Sunday, May 4, 2008

Depression Creeps In On Tiny Cat's Paws and Downs a Boilermaker With the Boys

It was a bad news good news kind of week for me. My shrink gave the Ok to put me back on my "normal" level of antidepressant. That cheered me up no end. Didn't fix the creeping depression exactly, but that takes a little time. But now I have this whole new array of "heart" drugs and I don't know what's making me feel this way. Maybe it's Hillary's fault.

Lately I've come to fear her about as much as I fear John McCain, George Bush and Dick Cheney. She has become the ten headed hydra. A new face for every little media market. In Pennsylvania she became the "daughter of Scranton," drinking boilermakers with the boys.

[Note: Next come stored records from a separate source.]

Calculated properties

[PBEsol] ordered GaTe0.5Se0.5 [#166]: density of states within about 0.2 eV of the Fermi energy = 0.400 states/eV per atom, mean magnitude of the group velocity on the Fermi surface = 9.595 10⁵ m/s, G_Hill = 22.90 GPa, E_Hill = 61.17 GPa, c11 = 91.67 GPa, c12 = 46.87 GPa
[r2SCAN+rVV10] PtIr2 [P-3m1]: density of states within about 0.2 eV of the Fermi energy = 1.109 states/eV per atom, mean magnitude of the group velocity on the Fermi surface = 4.949 10⁵ m/s
[HSE06] silver(II) fluoride (AgF2) [#14], -0.5% (001) biaxial strain: density of states within about 0.2 eV of the Fermi energy = 0.392 states/eV per atom, E_strain = 0.046 meV per atom, avg. in-plane stress (+ = tension) = -0.134 GPa
[r2SCAN+rVV10] dicobalt silicide (Co2Si) [#225], -1% (001) biaxial strain: density of states within about 0.2 eV of the Fermi energy = 1.219 states/eV per atom, mean magnitude of the group velocity on the Fermi surface = 3.262 10⁵ m/s, spin polarization near E_F = -54.26 %, largest single-site spin moment (m_max) = 0.407 μ_B, E_strain = 2.022 meV per atom, avg. in-plane stress (+ = tension) = -2.926 GPa
[PBEsol] Ca2RhNiZn [Imm2], at 9 GPa: density of states within about 0.2 eV of the Fermi energy = 0.406 states/eV per atom
[HISS+SOC] BaCuZn2 [#166]: density of states within about 0.2 eV of the Fermi energy = 0.476 states/eV per atom, mean magnitude of the group velocity on the Fermi surface = 6.711 10⁵ m/s
[N12] SrZnInGe2 [#44]: density of states within about 0.2 eV of the Fermi energy = 0.336 states/eV per atom
[PBEsol] Ta2CO [P4/mmm]: density of states within about 0.2 eV of the Fermi energy = 0.472 states/eV per atom, mean magnitude of the group velocity on the Fermi surface = 6.379 10⁵ m/s
[LDA] ZrPt2Ge3 [#6]: density of states within about 0.2 eV of the Fermi energy = 0.576 states/eV per atom
[r²SCAN] SrAl2SiSn [#156]: density of states within about 0.2 eV of the Fermi energy = 0.160 states/eV per atom, intraband plasma frequency ω_p (isotropic average) = 2.053 eV, ab-plane unscreened plasma frequency = 2.383 eV, c-axis unscreened plasma energy = 1.137 eV, ρ_0λ averaged over transport directions = 62.17 10⁻¹⁶ Ω m², ρλ figure of merit for basal-plane transport = 48.30 10⁻¹⁶ Ω m²
[r2SCAN+SOC] ordered CuIn0.2Al0.8 [#123]: density of states within about 0.2 eV of the Fermi energy = 0.260 states/eV per atom
[LDA] SrMgHfPt2 [I-4m2]: density of states within about 0.2 eV of the Fermi energy = 0.630 states/eV per atom
[r²SCAN] BaTeSe2 [#99], +1% (001) biaxial strain (remark: doubtful: the k-points may have missed a band edge, or a crossing of bands): density of states within about 0.2 eV of the Fermi energy = 0.028 states/eV per atom
[HISS] RhGa [Pm-3m], on the lattice of CoGa: density of states within about 0.2 eV of the Fermi energy = 0.171 states/eV per atom, mean magnitude of the group velocity on the Fermi surface = 8.649 10⁵ m/s
[PBEsol] TaTiZn4 [#47], at the lattice parameters of ZrTiZn4: density of states within about 0.2 eV of the Fermi energy = 0.663 states/eV per atom, intraband plasma frequency ω_p (isotropic average) = 3.088 eV, ρ_0λ averaged over transport directions = 16.63 10⁻¹⁶ Ω m²
[rev-vdW-DF2] Hf2RuN3 [#71], at the lattice parameters of Hf2NbN3: density of states within about 0.2 eV of the Fermi energy = 0.267 states/eV per atom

She claimed she could bowl--thank you Ellen for putting that lie to bed. Yesterday, not paying close attention because I'd rather read your blogs than watch the "news shows," I heard her sounding like a hick from Padukah, talking for all the world like trailer trash. It was just background noise, but still, it set my teeth on edge. I started screaming "Wellesley Girl, Yale Law School, former First Lady sounds like trailer trash! OMFG! Who is this Hydra!" She's really starting to scare me! Wants to OBLITERATE IRAN! And no one in the "news media" has asked her to clarify that statement from the last debate, tossed off in a brief lull between why Barack doesn't wear a flag pin and some other inane bullshit questioning his patriotism.

Why aren't we talking about reinstating the Draft, if we want to put obliterating Iran on the table? Why is this conversation off the table?